Crutious taught Tussaud the traditional way of making the sculpts from beginning to finish:

  1. Sculpt the bust in clay
  2. Make a plaster mould of the sculpt
  3. Pour the hot wax into the mould
  4. Paint the cured wax and dress figure, including wig making.
QUICK FACT! Today, the makers of Madame Tussaud workshop still use clay to sculpt their figures as it reflects the craftsmanship and pride in the history of the museum.

Madame Tussaud’s enterprise was more than just an exhibition though – her waxwork figures represented a version of the newspaper and the celebrity column, in the sense that she showed the people who was of importance at the time. In fact, in the documentary Madame Tussaud: A Legend in Wax, they describe how her waxworks at the time of the French Revolution, helped Parisians identify who was in charge – an important feature seeing as leaders kept getting executed!

In modern times, her legacy has no lesser impact. Edward Carey compares visiting Madame Tussauds’ exhibitions to a ‘museum of the human body’ and a lesson on physiognomy – as visitors we use it not to see what people achieved but to see what they looked like. We are excited about how we can stand next to a politician, measure our height against a Hollywood actress, or have a photograph taken right next to a fictional movie character brought to life. Carey calls it a fascination with the variety of people.

Not only that, it could also have a component of a fascination of connections with people, suggested by the attraction to touch the figures by visitors.

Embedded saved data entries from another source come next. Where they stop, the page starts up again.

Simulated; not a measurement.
{"layers_of": "SiH", "formula": "SiH", "series": "Only the coverage changes.", "face": "HfSi(210)", "about": "Part of a network of reactions for the thermal atomic layer deposition of HfSi on itself. The slab was cut from the crystal at rev-vdW-DF2's lattice (a = 6.878, b = 3.778, c = 5.234 Å), and is 6.0 Å thick, with its lowest 42% of atoms held and Si outermost. In rev-vdW-DF2 it had the lowest surface energy of 39 endings of 9 low-index faces that aren't polar, each in its smallest cell, at chemical potentials midway between those of the film's equilibria with its two neighbouring solids. In rev-vdW-DF2's tests of this slab with Cl, CO and an adatom, a finer k-mesh than the energies' moved an energy of adsorption by up to 0.004 eV (0.2%), a wider cell (where the site was the same) by 0.009 eV (0.5%), and more held layers by 0.07 eV (4.1%), where the percentages are of those energies' mean size.", "method": "Plane-wave PAW DFT in our DFT code. rev-vdW-DF2 made the structures and vibrations, from starts that learned potentials proposed, and r²SCAN+rVV10, optB88-vdW and RPBE are single points on those structures. optB88-vdW is close kin to rev-vdW-DF2, so their agreement shows little. RPBE has no dispersion, so it binds large fragments too weakly, to the slab and to each other. A star marks what is adsorbed. Energies are electronic, with no zero-point energy unless they say so. PET-MAD ran with D3 dispersion. The slab is Hf24Si24, with its lowest 20 atoms held, in a cell of 1.07 nm² by 22.5 Å, with a dipole correction. Its k-mesh is 2×2 shifted for structures and 3×3 for energies, which are extrapolated from a Gaussian smearing of 0.2 eV. Each energy had a search for lower electronic states. rev-vdW-DF2's also tested for a magnet, and the other methods have spin only where it found one. Each layer is the lowest that was found with every copy whole and touching the slab, and with no atom of the slab over about 1.8 Å from its site. It has to repeat with the cell, so an order that doesn't fit is missed. Copies may not come within bonding distance, 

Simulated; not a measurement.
{"formula": "Rb2CuTaSe4", "space_group": "Fddd", "property": "phonon spectrum", "method": {"name": "harmonic phonons by finite displacements in r²SCAN+rVV10", "program": "The DFT code for the forces and phonopy 4.13 for the interpolation, with our own scripts for the force constants and sums", "known_error": "In our tests of r²SCAN on insulators without moments, the highest optical frequency at Γ, without any longitudinal shift, was typically 1.3% from the measured one (91 crystals) and the entropy at 298 K 1.2% (62), with nine in ten within about 6 and 4%, but one soft polar mode was 30% too low."}, "notes": ["The force constants are from frozen waves at 5 distinct wavevectors, on a superlattice that is at least 11 Å across.", "The LO–TO splitting is from Born charges and ε∞ found by perturbation theory with r²SCAN.", "The optical frequencies at Γ are without the shift of the longitudinal modes.", "The sums over the modes are given whether or not the crystal survives to each temperature, and leave out anharmonicity and thermal expansion.", "An instability between the calculated wavevectors could be missed, as could a weak one to a uniform strain.", "The Debye temperature is that of a Debye spectrum with the same mean frequency, and can lie far from the usual one, which rests on the sound waves.", "The dispersion's lines are in the reciprocal axes of the conventional cell, and run from Γ up to the wave that doubles the primitive cell. A point with * is interpolated, which is least sure for the lowest branches, and can make a real mode imaginary. At ζ = 0 the longitudinal modes have their shift for that direction.", "Wavevectors q are in the reciprocal axes of the conventional cell. After ≡ comes the shortest equivalent one.", "The values leave out spin–orbit coupling.", "The remaining notes are on the crystal's structure and ground state.", "r²SCAN+rVV10 puts Cu's and Ag's filled d levels too high, so such a compound's gap is typically 0.6 to 1.1 eV too narrow, and can close."], "values": {"has_imaginary_modes": false, "highest_frequency_cm-1": 296, "optical_frequencies_at_gamma_cm-1": [22, 22, 37, 40, 48, 57, 62, 64, 66, 66, 67, 67, 76, 77, 77, 77, 77, 78, 81, 85, 88, 99, 100, 101, 103, 106, 108, 134, 137, 159, 159, 161, 162, 163, 164, 176, 176, 258, 261, 280, 283, 285, 286, 288, 293], "highest_longitudinal_frequency_at_gamma_cm-1": 296, "frequencies_at_zone_boundary_cm-1": {"q = (0, 0, 1)": [9, 9, 19, 19, 33, 33, 39, 39, 60, 60, 64, 64, 66, 66, 74, 74, 75, 75, 81, 81, 84, 84, 86, 86, 101, 101, 103, 103, 105, 105, 136, 136, 159, 159, 162, 162, 164, 164, 176, 176, 259, 259, 281, 281, 287, 287, 292, 292], "q = (0, 1, 0)": [27, 27, 36, 36, 43, 43, 45, 45, 56, 56, 61, 61, 64, 64, 67, 67, 73, 73, 79, 79, 83, 83, 86, 86, 99, 99, 103, 103, 105, 105, 136, 136, 160, 160, 161, 161, 164, 164, 176, 176, 259, 259, 282, 282, 289, 289, 292, 292], "q = (1, 0, 0) ≡ (0, 1, 1)": [29, 29, 37, 37, 44, 44, 45, 45, 54, 54, 61, 61, 62, 62, 69, 69, 74, 74, 81, 81, 83, 83, 84, 84, 98, 98, 104, 104, 105, 105, 136, 136, 160, 160, 161, 161, 164, 164, 176, 176, 259, 259, 283, 283, 288, 288, 292, 292], "q = (1/2, 1/2, 1/2)": [36, 38, 39, 42, 48, 48, 49, 50, 51, 58, 60, 61, 64, 66, 68, 69, 73, 73, 78, 78, 82, 84, 92, 93, 98, 98, 111, 111, 111, 112, 112, 114, 163, 163, 164, 165, 167, 167, 178, 178, 260, 262, 285, 285, 286, 288, 288, 294]}, "dispersion_cm-1": {"(ζ, 0, 0)": {"ζ = 0": [0, 0, 0, 22, 22, 37, 40, 48, 57, 62, 65, 66, 66, 67, 67, 77, 77, 77, 77, 78, 81, 83, 85, 88, 99, 100, 101, 103, 106, 108, 134, 137, 159, 159, 161, 162, 163, 164, 176, 179, 258, 261, 283, 285, 286, 288, 293, 296], "ζ = 1/2*": [35, 36, 41, 43, 46, 47, 49, 50, 53, 58, 62, 62, 65, 66, 67, 68, 71, 73, 75, 81, 83, 85, 92, 93, 97, 98, 110, 111, 111, 111, 112, 114, 163, 163, 164, 165, 166, 167, 178, 178, 260, 262, 284, 284, 287, 287, 291, 293], "ζ = 1": [29, 29, 37, 37, 44, 44, 45, 45, 54, 54, 61, 61, 62, 62, 69, 69, 74, 74, 81, 81, 83, 83, 84, 84, 98, 98, 104, 104, 105, 105, 136, 136, 160, 160, 161, 161, 164, 164, 176, 176, 259, 259, 283, 283, 288, 288, 292, 292]}, "(0, ζ, 0)": {"ζ = 0": [0, 0, 0, 22, 22, 37, 40, 48, 58, 62, 64, 66, 66, 67, 67, 76, 77, 77, 77, 78, 81, 85, 87, 92, 99, 100, 101, 103, 106, 108, 134, 137, 159, 159, 161, 162, 163, 164, 176, 176, 258, 261, 280, 285, 286, 288, 292, 293], "ζ = 1/2*": [12, 22, 28, 31, 33, 38, 42, 43, 61, 62, 63, 63, 64, 65, 65, 72, 74, 74, 78, 82, 83, 84, 85, 90, 100, 100, 100, 103, 106, 107, 135, 137, 159, 159, 161, 162, 163, 164, 176, 176, 258, 260, 281, 284, 287, 290, 291, 292], "ζ = 1": [27, 27, 36, 36, 43, 43, 45, 45, 56, 56, 61, 61, 64, 64, 67, 67, 73, 73, 79, 79, 83, 83, 86, 86, 99, 99, 103, 103, 105, 105, 136, 136, 160, 160, 161, 161, 164, 164, 176, 176, 259, 259, 282, 282, 289, 289, 292, 292]}, "(0, 0, ζ)": {"ζ = 0": [0, 0, 0, 22, 22, 37, 40, 48, 57, 62, 64, 66, 67, 67, 74, 76, 77, 77, 77, 78, 81, 85, 85, 88, 99, 101, 101, 103, 106, 108, 134, 137, 159, 159, 162, 162, 163, 164, 176, 176, 258, 261, 280, 283, 285, 288, 292, 293], "ζ = 1/2*": [6, 6, 17, 21, 21, 38, 40, 44, 58, 61, 64, 65, 66, 67, 74, 75, 75, 77, 80, 81, 81, 85, 85, 87, 100, 101, 101, 104, 106, 106, 135, 137, 159, 159, 162, 162, 163, 164, 176, 176, 258, 260, 281, 282, 286, 288, 292, 293], "ζ = 1": [9, 9, 19, 19, 33, 33, 39, 39, 60, 60, 64, 64, 66, 66, 74, 74, 75, 75, 81, 81, 84, 84, 86, 86, 101, 101, 103, 103, 105, 105, 136, 136, 159, 159, 162, 162, 164, 164, 176, 176, 259, 259, 281, 281, 287, 287, 292, 292]}}, "density_of_states": {"bin_width_cm-1": 20, "percent_of_modes": [1, 8, 12, 21, 11, 12, 3, 1, 16, 0, 0, 0, 2, 2, 12]}, "mean_frequency_cm-1": 123, "mean_frequency_by_element_cm-1": {"Rb": 68, "Cu": 130, "Ta": 158, "Se": 141}, "debye_temperature_of_the_mean_frequency_K": 237, "widest_gap_cm-1": 79, "branch_groups": [{"branches": 32, "range_cm-1": [0, 137], "kinetic_energy_percent": {"Se": 43, "Rb": 37, "Ta": 11}}, {"branches": 6, "range_cm-1": [159, 167], "kinetic_energy_percent": {"Se": 63, "Cu": 34}}, {"branches": 2, "range_cm-1": [176, 179], "kinetic_energy_percent": {"Cu": 57, "Se": 40}}, {"branches": 2, "range_cm-1": [258, 262], "kinetic_energy_percent": {"Se": 98}}, {"branches": 6, "range_cm-1": [280, 296], "kinetic_energy_percent": {"Se": 60, "Ta": 38}}], "zero_point_energy_meV_per_atom": 22.9, "vibrational_free_energy_meV_per_atom": {"50 K": 21, "100 K": 14, "200 K": -15, "298 K": -55, "600 K": -222, "1000 K": -502}, "vibrational_entropy_J_per_K_mol_atoms": {"50 K": 8.8, "100 K": 19.7, "200 K": 34.4, "298 K": 43.8, "600 K": 60.8, "1000 K": 73.5}, "isochoric_heat_capacity_J_per_K_mol_atoms": {"50 K": 12.4, "100 K": 18.9, "200 K": 22.9, "298 K": 23.9, "600 K": 24.7, "1000 K": 24.8}, "isochoric_specific_heat_at_298_K_J_per_g_K": 0.262, "mean_on_site_force_constant_N_per_m": {"Rb": 24, "Cu": 75, "Ta": 387, "Se": 126}, "rms_displacement_along_one_axis_at_298_K_Å": {"Rb": 0.161, "Cu": 0.147, "Ta": 0.112, "Se": 0.143}, "rms_displacement_along_one_axis_at_0_K_Å": {"Rb": 0.056, "Cu": 0.053, "Ta": 0.034, "Se": 0.049}, "rms_displacement_by_axis_at_298_K_Å": {"Rb": {"a": 0.159, "b": 0.162, "c": 0.163}, "Cu": {"a": 0.108, "b": 0.159, "c": 0.166}, "Ta": {"a": 0.094, "b": 0.12, "c": 0.12}, "Se": {"a": 0.123, "b": 0.154, "c": 0.15}}}, "structure": {"origin_choice": 2, "cell": {"a": 5.737, "b": 13.816, "c": 24.436}, "sites": [["Rb", "16g", 0.125, 0.125, 0.4457], ["Cu", "8a", 0.125, 0.125, 0.125], ["Ta", "8b", 0.125, 0.125, 0.625], ["Se", "32h", 0.1198, 0.2747, 0.9314]], "relaxed_in": "r²SCAN+rVV10", "starting_structure": "a measured one from the Crystallography Open Database"}, "ground_state": {"method": "r²SCAN+rVV10", "program": "dft", "energy_above_hull_meV_per_atom": 0, "magnetic_order": "none"}, "notes_on_the_results": {"notes": ["The zone's boundary is listed only where a wave doubles the cell. The softest mode there has 44% of its kinetic energy on Se, 25% on Ta and 21% on Rb."]}, "run_times": {"this_property": ["r²SCAN+rVV10 single point, 60 runs: from 14 s (16 atoms, 96 k-points) to 74 s (32 atoms, 48 k-points) on 16 vCPUs (AMD EPYC), summing to 53 min.", "r²SCAN DFPT permittivity and Born charges with their ground state (16 atoms, 40 k-points, further k-points of its own for the field's response): 22 s on 16 vCPUs (AMD EPYC).", "phonopy, phonon spectrum and thermal properties from given force constants (16 atoms): 7 s on 4 vCPUs (AMD EPYC).", "phonopy, phonon density of states from given force constants (16 atoms): 4 s on 4 vCPUs (AMD EPYC).", "phonopy, phonon dispersion from given force constants (16 atoms): 4 s on 4 vCPUs (AMD EPYC).", "Together these used 14 vCPU-hours."]}}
that count it found none more than 0.03 eV lower.", "With r²SCAN, VASP also relaxed the states that are stable or nearly so in a larger supercell, of 156 atoms whose images lie 12.3 Å apart, and corrected them likewise. That changed their energies by −0.20 eV at +3, −0.07 eV at +2, −0.01 eV at +1, −0.01 eV at 0, 0.00 eV at −1 and −0.03 eV at −2. DD-RSH-CAM wasn't run in that cell, and its energies at those charges are given the same changes. A still larger cell might move a level by up to as much again, either way. Any other charge takes the change of the nearest one that was repeated.", "As the Fermi level rises through the gap, the defect's charge goes from +3 to +2, then +1, then 0, then −1, then −2. (+3/+2) lies 1.45 eV above the valence-band top and 4.95 eV below the conduction-band bottom. (+2/+1) lies 2.01 eV above the valence-band top and 4.39 eV below the conduction-band bottom. (+1/0) lies 4.28 eV above the valence-band top and 2.12 eV below the conduction-band bottom. (0/−1) lies 4.86 eV above the valence-band top and 1.53 eV below the conduction-band bottom. (−1/−2) lies 5.69 eV above the valence-band top and 0.71 eV below the conduction-band bottom.", "Counting from the valence-band top, the study from r²SCAN's energies, in HSE06's gap of 5.6 eV, has (+3/+2) at 1.24 eV; (+2/+1) at 1.80 eV; (+1/0) at 3.94 eV; (0/−1) at 4.43 eV; (−1/−2) at 5.16 eV. That puts (+3/+2) 4.36 eV, (+2/+1) 3.80 eV, (+1/0) 1.66 eV, (0/−1) 1.16 eV and (−1/−2) 0.44 eV below HSE06's conduction-band bottom.", "At a charge of +3, it has 4 N at 1.85 Å, where Al had 4 N at 1.89 Å. At a charge of +2, with one unpaired electron and 76% of the atoms' spin on one Mo, it has 4 N at 1.88 to 1.94 Å, where Al had 4 N at 1.89 Å. At a charge of +1, with two unpaired electrons and 78% of the atoms' spin on one Mo, it has 4 N at 1.96 to 2.05 Å, where Al had 4 N at 1.89 Å. At a charge of 0, with three unpaired electrons and 74% of the atoms' spin on one Mo, it has 4 N at 2.05 to 2.10 Å, where Al had 4 N at 1.89 Å. At a charge of −1, with four unpaired electrons and 71% of the atoms' spin on one Mo, it has 4 N at 2.11 to 2.18 Å, where Al had 4 N at 1.89 Å.", "The defect's own relaxation in DD-RSH-CAM gained 0.04 eV at +3, 0.02 eV at +2, 0.03 eV at +1, 0.02 eV at 0, 0.04 eV at −1, 0.05 eV at −2 and 0.03 eV at −3.", "At a charge of 0 the defect can capture a hole from the valence-band top, which frees 4.28 eV. The atoms then move, by 0.9 amu^½ Å in mass-weighted distance, and give 0.81 eV to phonons, so the emission peaks at 3.48 eV. Of that relaxation, 0.26 eV is the correction for the cell's size, mostly for the ions' polarisation beyond it. The motion and its forces are only those within the cell. By the forces that set off that motion, the phonons' mean energy is 89 meV, and so the Huang–Rhys factor is 9.0. That makes the band 0.63 eV wide at half its height in the cold, and 0.65 eV at 300 K. The two states' parabolas cross 3.8 eV up, which is the classical barrier to capture without light. Any error in DD-RSH-CAM's gap passes into these energies. Stiff modes rule the phonons' mean energy, so the Huang–Rhys factor is a lower bound. This isn't the light of a transition within Mo's own d or f shells, which wasn't calculated. This hybrid's light, as it's calculated here, wasn't checked against measurement.", "Where Mo has a partly filled d or f shell, its levels are less sure, since its starting structures and spins come from semilocal functionals, and a hybrid too can misplace such a shell."]}, "run_times": ["HSE06 single point, with a search for lower states, in our DFT code, 2 runs (64 atoms): 76 to 243 s each on 8 vCPUs (AMD EPYC, Intel Xeon).", "HSE06 relaxation, with a search for lower states, in our DFT code, 10 runs (64 atoms): 37 to 1,318 s each on 8 vCPUs (AMD EPYC, Intel Xeon).", "HSE06 band edges of the host in our DFT code (4 atoms): 5 s on 16 vCPUs (AMD EPYC).", "DD-RSH-CAM single point, with a search for lower states, in our DFT code, 2 runs (64 atoms): 127 to 353 s each on 8 vCPUs (AMD EPYC, Intel Xeon).", "DD-RSH-CAM relaxation, with a search for lower states, in our DFT code, 11 runs (64 atoms): 60 to 2,603 s each on 8 vCPUs (AMD EPYC, Intel Xeon).", "DD-RSH-CAM band edges of the host in our DFT code (4 atoms): 6 s on 16 vCPUs (AMD EPYC).", "HSE06 single point of a reference in our DFT code, 2 runs (1 atoms): 12 to 58 s each on 8 vCPUs (AMD EPYC, Intel Xeon).", "r²SCAN single point, with a search for lower states, in our DFT code, 7 runs (64 atoms): 25 to 103 s each on 8 vCPUs (AMD EPYC, Intel Xeon).", "r²SCAN single point of a reference in our DFT code, 2 runs (1 atoms): 3 to 13 s each on 8 vCPUs (AMD EPYC, Intel Xeon).", "G₀W₀ of the host in our DFT code (4 atoms): 4 s on 16 vCPUs (AMD EPYC).", "G₀W₀ of a doped supercell in our DFT code (64 atoms): 14 s on 16 vCPUs (AMD EPYC)."]}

Tussauds capitalised on this concept as it ‘has always enabled us to touch… royals, celebrities and criminals’ expands Patrick Barckham. He proposes that through this interaction with the waxwork model recreations of people we view as important social figures, we become engrossed in a ‘celebrity role were we [are] in control.’ These are ‘thoroughly, irreverently interactive’ exhibitions that inspire involvement purely by taking away the red tape and letting the visitor stand side by side of the models.

Visitors taking pictures with waxwork models at the Madame Tussauds museum in Hollywood.

Due to this history of waxworks brought into the UK by Madame Tussaud, and the continual significance they hold today, I wanted to follow this tradition in my work. This is one of the reasons why I wanted to make my model of Edith Kramer in wax rather than the similar, yet more modernised, silicon. There is deep tradition in waxwork models, and a proven intrinsic effect that they hold on us. We feel life when we look at a waxworks – perhaps drawn to the way the material inherently manipulates light that touches it, or relating to the narrative that has been build around these models in the Western culture by Tussauds.

I think it would be quite fitting then, to show the commemorative celebration of Edith Kramer’s life and work through a medium which builds a narrative of significance, creativity, and life.